I'm wondering where all the calories come from? I haven't made it yet (am planning on using refrigerated tofu since that's what I have), but if I add up calories in all my ingredients, it doesn't come close to 580/serving. Is that accurate?
Also - I'm not vegan, can I substitute parmesan cheese for the yeast? Will it change the flavor or texture for the better/worse?
I'm not a vegan, is it OK to use parmesan cheese instead of yeast?
I just made this and it's lush! I'm trying to eat more plant based foods and bought the tofu with no idea on what to do with it, but a little googling later led me to this recipe and it was so easy to make, will definitely make it again, and it's not only delicious but free from dairy and I couldn't tell the difference. Fantastic!
Loved this recipe! I used veggie stock instead of wine and it still tuned out wonderful. This is my new favorite dairy free white sauce!
wondering if sherry vinegar can be substituted for the wine?
Jocelyn C Chambers
I truly think I've just hit a gold mine. This recipe is *perfect* for my macro targets and it uses up the extra silken tofu I have in my fridge. Thank you thank you thank you for this! Definitely sending to all my vegan friends.
I’ve already sent this recipe to family and friends. So delish and hearty enough for even the biggest appetite. I did add some kale in with the mushrooms. Only because I had it left over it needed to be used. It was a nice addition. Another time I might throw in some green peas or just have it exactly the way it’s written. This recipe is for sure getting printed and saved!
Yep! Any silken tofu will work.
Can silken tofu that needs to be refrigerated also be used? I have Nasayo organic tofu silken
Didn't know that you can't use firm tofu for this, so the sauce was quite thick. The nutritional yeast also tasted a little too strong for me so it didn't taste good.
This was easy and delicious. I combined bella, portobello, and shitaki mushrooms and it worked well. I do have leftovers, I am hoping they are as good as the fresh version!
I just made this for lunch..it's to die for
Made this tonight - soo good!! I only used 8 oz pasta and liked the veggie-to-pasta ratio better. My first time cooking with silken tofu, totally a game-changer when it comes to making creamy vegan dishes!
I used veg stock and a bit of apple cider vinegar instead of wine, also added peas and porcini mushrooms. It was lovely. Thank you!
Yum! Comfort food at its finest.
This sauce was incredible! I accidentally bought silken tofu and didn’t know what to do with it, this was the perfect choice!
I will blame the wine, but it tasted bitter and acidic.
sbustited the wine for ACV.. curdled too much 🙁
It definitely needs to be a silken tofu (boxed, shelf-stable), but any variety silken tofu would work!

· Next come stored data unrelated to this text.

{"compound": "ordered Hg0.25Zn0.75S0.5Se0.5", "space_group": "P3m1, trigonal", "method": "revPBE", "theoretical band-gap energy [eV]": 0.25}
{"compound": "Al3As2Sb", "space_group": "C222, orthorhombic", "method": "LAK", "average volume per atom [Å^3/atom]": 25.8}
{"compound": "V3As2O8", "space_group": "P-1, triclinic", "method": "PBE+U", "total magnetic moment per atom [μB per atom]": 0.00}
{"compound": "ordered NbW0.5Mo0.5S4", "space_group": "Pmm2, orthorhombic", "system": "under biaxial strain of +1% in the (010) plane", "method": "LDA", "average DOS within approximately ±0.4 eV of the Fermi level [states/eV per atom]": 0.381}
{"compound": "ordered Ba0.5Ca0.5HfO3", "space_group": "Pmm2, orthorhombic", "system": "at 4 GPa", "method": "PBE0", "theoretical band-gap energy [eV]": 6.13}
{"compound": "AlB3As4", "space_group": "Pmm2", "method": "rev-vdW-DF2", "mass density [g/cc]": 3.769, "average nearest-neighbor distance [Å]": 2.004, "lattice constant a [Å]": 3.510, "lattice constant b [Å]": 7.184, "unit-cell parameter c [Å]": 12.55, "mean first-shell distance ⟨R⟩ for the As site [Å]": 1.983}
{"compound": "CrIrSi (chromium iridium silicide)", "space_group": "Pnma, orthorhombic", "method": "PBE", "average volume per atom [Å^3/atom]": 14.0}
{"compound": "MoWS4", "system": "sheet, +4.5% uniaxial strain in its plane, at right angles to a shortest lattice vector, other dimensions held", "method": "HSEsol", "theoretical minimum vertical band gap [eV]": 1.995}
{"compound": "NaEuGa6 intermetallic", "space_group": "P4/mmm, tetragonal", "method": "LDA", "maximum atom-resolved spin moment [μB]": 6.609}
{"compound": "Cu2MgHfS4 (copper magnesium hafnium sulfide)", "space_group": "P-3m1, trigonal", "method": "PBEsol", "mass density [g/cc]": 4.747, "average nearest-neighbor distance [Å]": 2.206, "lattice constant a [Å]": 3.614, "unit-cell parameter c [Å]": 14.16, "mean first-shell distance ⟨R⟩ for the S site [Å]": 2.371}
{"compound": "PbGe3 (lead germanide)", "space_group": "R3m, rhombohedral", "method": "LDA", "average volume per atom [Å^3/atom]": 25.5}
{"compound": "WIrO4 (tungsten iridium oxide)", "space_group": "Cmmm, orthorhombic", "method": "PBE", "average DOS within approximately ±0.2 eV of the Fermi level [states/eV per atom]": 0.261}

You may just need to add a little extra water to the mix if the sauce is too thick.
Could you also substitute firm or extra firm tofu for this recipe?
Delicious! Although I added too much nutritional yeast and it became slightly bitter/ salty.
It could be the wine! I would make sure you cook off the alcohol in steps 1 and 2. Or maybe try with a different wine? Hope that helps! And so glad you like the recipe. 🙂
This is delicious! I have one question, though - How do you get the sauce to remain so smooth and creamy? I have made it twice, and it initially is beautifully creamy, but ultimately curdles. I think it must be the acidity of the wine?
Yeah, you can skip it. Maybe add a little soy sauce in place. It's just for flavor.:)
I don't have nutritional yeast. Can I skip that or is there a substitute?
It looked so promising... I had a good wine and a good tofu but once mixed it tasted really disgusting 🙁 so disappointed
I probably wouldn't freeze this. I think the sauce might separate a bit when it's thawed.
Can this be frozen?
You can substitute vegetable broth for the wine. 🙂
Any substitute for wine for teetotalers?
This is delicious, soooo creamy and yummy, honestly best pasta sauce ever... ti added some spinach to it and it worked really well. Thank you
I'm loving this recipe. It looks so delicious. I can not wait to make it.